As an ardent lover of both the dark academia genre and Leigh Bardugo’s work, I was terribly excited about the release of Ninth House. Dark academia, often considered to be pioneered by Donna Tartt’s The Secret History, is a genre centred on academic life and troped by murder, the elements of a tragedy, an intensely close friend group deeply entrenched in their area of study, and typically features LGBTQ+ characters.
In Ninth House, Bardugo explores power and privilege through a magical lens, while also delivering a gripping nexus of mysteries with horror elements. As Bardugo’s first adult novel, it ventures into dark territory in explicit detail, and fans of her young adult novels should be advised to consult the content warnings beforehand.
Ninth House centres around Galaxy “Alex” Stern, who has been granted a role she is unqualified for and a full-ride scholarship to Yale due to her unprecedented ability to see ghosts. She is the newest member of Lethe House, the ninth of Yale’s secret societies and the one tasked with monitoring the occult activities of the others, ensuring their rituals do not go awry. The novel opens, in typical dark academia fashion, with a jump forward in time that reveals to readers that things are going to end very poorly for the protagonist, and murder will almost certainly be involved.
The first few chapters of Ninth House leave one reeling, trying to adapt to the world Bardugo has built and the odd combination of withheld information and information dumping. If it weren’t for the cheatsheet at the end of the book to remind me who the secret societies were, I would’ve had a hard time following along. Remembering all the societies is especially difficult since each one’s focus and particular kind of magic often sounds nothing like their name would suggest — take “Skull & Bones,” for example, which actually has nothing to do with necromancy or bones, whereas “Book & Snake” does.
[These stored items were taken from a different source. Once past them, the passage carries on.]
DFT results

When an O atom (bonded to 2 Hf at 2.03 to 2.07 Å and 1 La at 2.27 Å; bonded to the added La; 2.0 Å into the monoclinic HfO2 from the interface) at an O vacancy with 2 La in place of 2 Hf beside it (charge -2; 1.0 Å into the monoclinic HfO2 from the interface) in a stack of monoclinic HfO2(001) on amorphous SiO2 is calculated with hybrid DFT (HSE06) (remark: one small model of the interface; includes a wider rearrangement of the stack), the ground-state intrinsic atomic orbital (IAO) charge on the oxygen atom is -0.72 e.
We ran hybrid DFT (HSE06) on an O atom (bonded to 2 Si at 1.61 to 1.62 Å with an angle of 157°; 4.6 Å into the amorphous SiO2 from the interface) in a stack of SiO2 on Si(001) under 1.5% biaxial tension (remark: one small model of the interface) and found that its ground-state intrinsic atomic orbital (IAO) charge on the oxygen atom is -0.92 e.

Computed values

[r2SCAN] ilmenite-type magnesium metagermanate (space group R3̄): lattice constant a = 4.945 Å, lattice constant c = 13.73 Å; vs experiment: a = 4.937, c = 13.741 Å (298 K, X-ray powder diffraction)
[rVV10] AgNCO (space group P2₁/m), In(Ag), 1 out of 8: lattice constant a = 3.289 Å, lattice constant b = 6.733 Å, lattice constant c = 5.630 Å, mean distance from the doped site to its 2 nearest neighbours = 2.696 Å, change in volume per atom = 3.277 %
[r2SCAN] AuCu₄ (space group Immm): lattice constant a = 2.674 Å, lattice constant b = 3.539 Å, lattice constant c = 13.48 Å, density = 11.75 g/cm³, mean distance to the nearest neighbour = 2.527 Å, shortest distance between two atoms = 2.490 Å
[r2SCAN] Ba2AgCu (space group R3m): lattice constant a = 4.665 Å, lattice constant c = 24.85 Å
[r2SCAN] strontium stannate (SrSnO₃) (space group Imma), Pd(Sn), 1 out of 6: lattice constant a = 5.685 Å, lattice constant b = 8.015 Å, lattice constant c = 5.749 Å, mean distance from the doped site to its 6 nearest neighbours = 2.024 Å, change in volume per atom = -1.245 %
[r2SCAN] Zr₂PtAu₃ (space group P4mm), Mo(Zr) (next to 6 Au and 4 Pt), 1 out of 8: lattice constant a = 3.537 Å, lattice constant c = 8.694 Å, mean distance from the doped site to its 10 nearest neighbours = 2.856 Å, change in volume per atom = -1.311 %
[r2SCAN] Sr2Ag4SbAs3 (space group C222), Sn substituting for As (8-fold site), 1 in 9: lattice constant a = 6.316 Å, lattice constant b = 6.365 Å, lattice constant c = 11.66 Å, mean distance from the doped site to its 8 nearest neighbours = 3.033 Å, change in volume per atom = 1.069 %
[PBEsol] URhGa (space group P6̄2m): lattice constant a = 6.734 Å, lattice constant c = 4.069 Å; vs experiment: a = 7.006 Å (295 K)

DFT results

formula; space group; case; functional; result; measured
face-centered cubic Au; -; 12 GPa; r2SCAN; "density of states within about 0.2 eV of the Fermi energy 0.254 states/eV per atom; mean Fermi velocity ⟨v_F⟩ 14.64 10⁵ m/s; isotropically averaged Drude plasma energy 9.532 eV; direction-averaged resistivity scaling figure of merit (ρ_0λ) 8.042 10⁻¹⁶ Ω m²"; Au (Fm-3m) at ambient pressure: plasma energy 8.9 eV (Drude fit with constant interband permittivity)
TaMoN2Cl2; P-6m2; -; PBE+D3(BJ); density of states within about 0.2 eV of the Fermi energy 0.701 states/eV per atom; -
MoOS; P4/nmm; on the lattice of ZrOS; PBEsol+U; density of states within about 0.2 eV of the Fermi energy 0.360 states/eV per atom; -
FePdNiPt; P4/mmm; -; vdW-DF-cx; "density of states within about 0.2 eV of the Fermi energy 0.900 states/eV per atom; DOS spin polarization near E_F -58.64 %; largest on-site spin moment 3.054 μB"; -
ZrWC2; P-6m2; -; r2SCAN; "density of states within about 0.2 eV of the Fermi energy 0.581 states/eV per atom; mean Fermi velocity ⟨v_F⟩ 3.064 10⁵ m/s"; -
HfN; Fm-3m; on the lattice of NbN; PBEsol; "density of states within about 0.2 eV of the Fermi energy 0.273 states/eV per atom; mean Fermi velocity ⟨v_F⟩ 11.83 10⁵ m/s"; -
delta′-NbN; P6_3/mmc; -; r2SCAN+rVV10; "density of states within about 0.2 eV of the Fermi energy 0.173 states/eV per atom; mean Fermi velocity ⟨v_F⟩ 4.873 10⁵ m/s"; -
NbPtS4; C2/m; 1.5 GPa; PBE+D3(BJ); density of states within about 0.2 eV of the Fermi energy 0.622 states/eV per atom; -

DFT results

r²SCAN+rVV10 predicts that a surface O atom (bonded to Ga and In, and to Ti of the adsorbate; 0.4 Å below the adsorbate-free surface's top heavy atom) beside the adsorbed product of the step O-H* + Ti(NMe2)4 → O-Ti(NMe2)3* + HNMe2 on a-InGaZnO4 (6.9 OH/nm²) (surface coverage 0.86 nm⁻²) (remark: one small patch, and a learned potential made the glass; the surface is metastable, as it has a lower form; the product may have lower forms) has a d(O–Ga) of 1.96 Å, a d(O–In) of 2.09 Å and a substrate–adsorbate bond distance d(O–Ti) of 1.90 Å.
Calculated properties

crystal & space group & case & method & remark & result \\
\hline
MoW3Te8 & - & sheet & PET-OMat-S (machine-learned potential) & - & highest zone-centre vibration of the computed cell 272.7 cm⁻¹ \\
AlAs & - & - & DFT (r2SCAN) & - & highest zone-centre vibration of the computed cell 393.7 cm⁻¹ \\
Ti2Co2SbAs & #115 & - & DFT (PBE) & - & highest zone-centre vibration of the computed cell 304.8 cm⁻¹; energy of mixing from TiCoSb and TiCoAs in the F-43m structure 31.39 meV/atom \\
Ta2Ga3Ag3 & #115 & - & MACE-MPA-0 (machine-learned potential) & - & highest zone-centre vibration of the computed cell 173.4 cm⁻¹ \\
Hg4Mg5ZnS4Te6 & #6 & - & SevenNet-l3i5+D3(BJ) (machine-learned potential) & - & highest zone-centre vibration of the computed cell 298.5 cm⁻¹; energy of mixing from Hg2Zn3S2Te3 and Hg2Mg3S2Te3 in the Cm structure -8.099 meV/atom \\
RbKAl2F8 & #65 & - & DFT (PBEsol) & - & highest zone-centre vibration of the computed cell 661.4 cm⁻¹ \\
InGaSe2 & #125 & - & PET-OMat-S (machine-learned potential) & - & highest zone-centre vibration of the computed cell 237.5 cm⁻¹ \\
ScAlB2N4 & #6 & - & MACE-MPA-0 (machine-learned potential) & - & highest zone-centre vibration of the computed cell 941.0 cm⁻¹ \\
Na5Li3O4 & #215 & - & DFT (PBEsol) & - & highest zone-centre vibration of the computed cell 440.1 cm⁻¹ \\
Sc3AlN4 & P-43m & - & DFT (PBEsol) & - & highest zone-centre vibration of the computed cell 627.6 cm⁻¹; energy of mixing from AlN and ScN in the F-43m structure 70.86 meV/atom \\
Sc3Ga2N5 & C2/m & - & DFT (PBE) & - & highest zone-centre vibration of the computed cell 590.6 cm⁻¹ \\
Li2MnFeAs2O8 & #26 & - & CHGNet 0.3.0 (machine-learned potential) & not the ground state & highest zone-centre vibration of the computed cell 756.6 cm⁻¹; energy of mixing from LiMnAsO4 and LiFeAsO4 in the Pnma structure -0.429 meV/atom \\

Much of the magic in the novel doesn’t have a clear enough system or limits: we know very little about how each society is able to do the things they do beyond the fact that their “tomb” must be built on a magical nexus and they require rituals to maintain their power. Rules or limitations will be laid out and then broken, and although our protagonist knows little about much of the magic in the world Bardugo has created, it feels as though we the readers have little hope of understanding it either.
That being said, when it comes to ghosts in the novel, the magic system they exist in is masterfully done. Bardugo makes it clear immediately what ghosts are doing here, what they want, and what they should be capable of, so that when the rules are broken we are swept into the same helpless horror as Alex. Bardugo manages to make such a well-explored subject of terror fresh and interesting.
Although there are few characters to latch onto, Bardugo does a good job making them compelling. At first, Alex and Darlington as characters seem overshadowed by their flaws, but as the story progresses, you begin to fall in love with them and desperately want them to overcome the tragic events their story has inescapably laid out for them. Alex’s development in the novel, and the fierceness with which she cares about others and getting justice for them, is stunning. However, I was disappointed that Bardugo, who was once criticized for including “unnecessary lesbianism” in her books, had no overt LGBTQ+ characters in this one.
The mysteries in Ninth House, though, are what make it worth the read: while there are almost too many to grapple with at the beginning of the novel, each is inextricably entwined with another in an example of Bardugo’s masterful plotting. Each new clue to one mystery has ripple effects in others, sucking readers into the tangled murders and secret societies populating New Haven. The climax is rife with plot twists that were so subtly set up that I certainly didn’t see them coming. The novel’s denouement managed to cleverly answer even the sneakiest of the story’s remaining mysteries.